#### [Exercise details]
Show each line from the records below in which the word "nearest" occurs.
═════ Data
Q: What does HSE06 at r2SCAN's lattice give for interstitial O in 4H-SiC (P63mc) (4H polytype, charge -2, C3v symmetry) (remark: further local modes may be missing)?
A: The mean O–Si distance (defect O to 4 Si neighbours) is 1.785 Å.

First-principles data

- H2/Mo(110): rev-vdW-DF2 nearest-neighbour H_ads–Mo_surf distance 1.90 Å, H–H bond length in the adsorbate 0.87 Å
- CH3CH2CH3 adsorbed on Mo/Si-terminated tetragonal MoSi2(110): rev-vdW-DF2 nearest-neighbour H_ads–Mo_surf distance 2.08 Å, C–C bond length in the adsorbate 1.52 Å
We ran PBEsol on LiMg in P-6m2 and found that its volume is 21 Å³/atom.
When Mn3 N1 Rh1 in Pm-3m is calculated with LDA, the volume is 10 Å³/atom.
We ran r²SCAN on Pb1 S3 Se1 Sn3 in Pm-3m and found that its volume is 26 Å³/atom.
When β-silicon nitride (-1.2% equibiaxial strain in (0001)) is calculated with PBEsol, the volume is 10 Å³/atom. Experiment gives unstrained Si3N4 (P63/m) a volume of 10.39 Å³/atom (200 K, diffraction).
We ran PBE on La2 O6 Sc1 Ti1 in P4/mmm (under 4.5 GPa) and found that its volume is 13 Å³/atom.
When bismuth indate (BiInO3) in R32 is calculated with PBEsol, the volume is 15 Å³/atom. When BiInO3 (Pna21) is measured, the volume is 13.99 Å³/atom (diffraction).
We ran LDA on GeSi7 in Pm and found that its volume is 20 Å³/atom.
When Nb3 Ru5 Ta1 Ti1 in Pm is calculated with PBE, the volume is 16 Å³/atom.
We ran PET-OMat-S (machine-learned potential) on NaS in Fm-3m (at 6 GPa) and found that its volume is 20 Å³/atom. Experiment gives NaS (R-3m) at ambient pressure a volume of 26.23 Å³/atom (diffraction).
When ordered CdS0.5Se0.5 in P-4m2 (+1.5% equibiaxial strain in (001)) is calculated with PET-OMat-S (machine-learned potential), the volume is 28 Å³/atom.
We ran PBE on N6 Nb2 Ta3 V1 in P-6 and found that its volume is 11 Å³/atom.
We ran r²SCAN on Ge2 Nb1 Si2 Ti3 in Pmm2 (-0.8% equibiaxial strain in (001)) and found that its volume is 16 Å³/atom.
We ran PET-OMAD-S+D3(BJ) (machine-learned potential) on ordered Hf0.25Zr0.75O2 in Pmm2 and found that its volume is 11 Å³/atom.
We ran PBE on Au3 Be4 Cd1 in R3 and found that its volume is 14 Å³/atom.
When B1 lanthanum phosphide is calculated with PBEsol, the volume is 27 Å³/atom. When it is measured, the volume is 27.18 Å³/atom (diffraction).
We ran SevenNet-0 (machine-learned potential) on C1 N2 Ti4 in I4/mmm and found that its volume is 11 Å³/atom.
══════════
#### [Exercise output]
- H2/Mo(110): rev-vdW-DF2 nearest-neighbour H_ads–Mo_surf distance 1.90 Å, H–H bond length in the adsorbate 0.87 Å
- CH3CH2CH3 adsorbed on Mo/Si-terminated tetragonal MoSi2(110): rev-vdW-DF2 nearest-neighbour H_ads–Mo_surf distance 2.08 Å, C–C bond length in the adsorbate 1.52 Å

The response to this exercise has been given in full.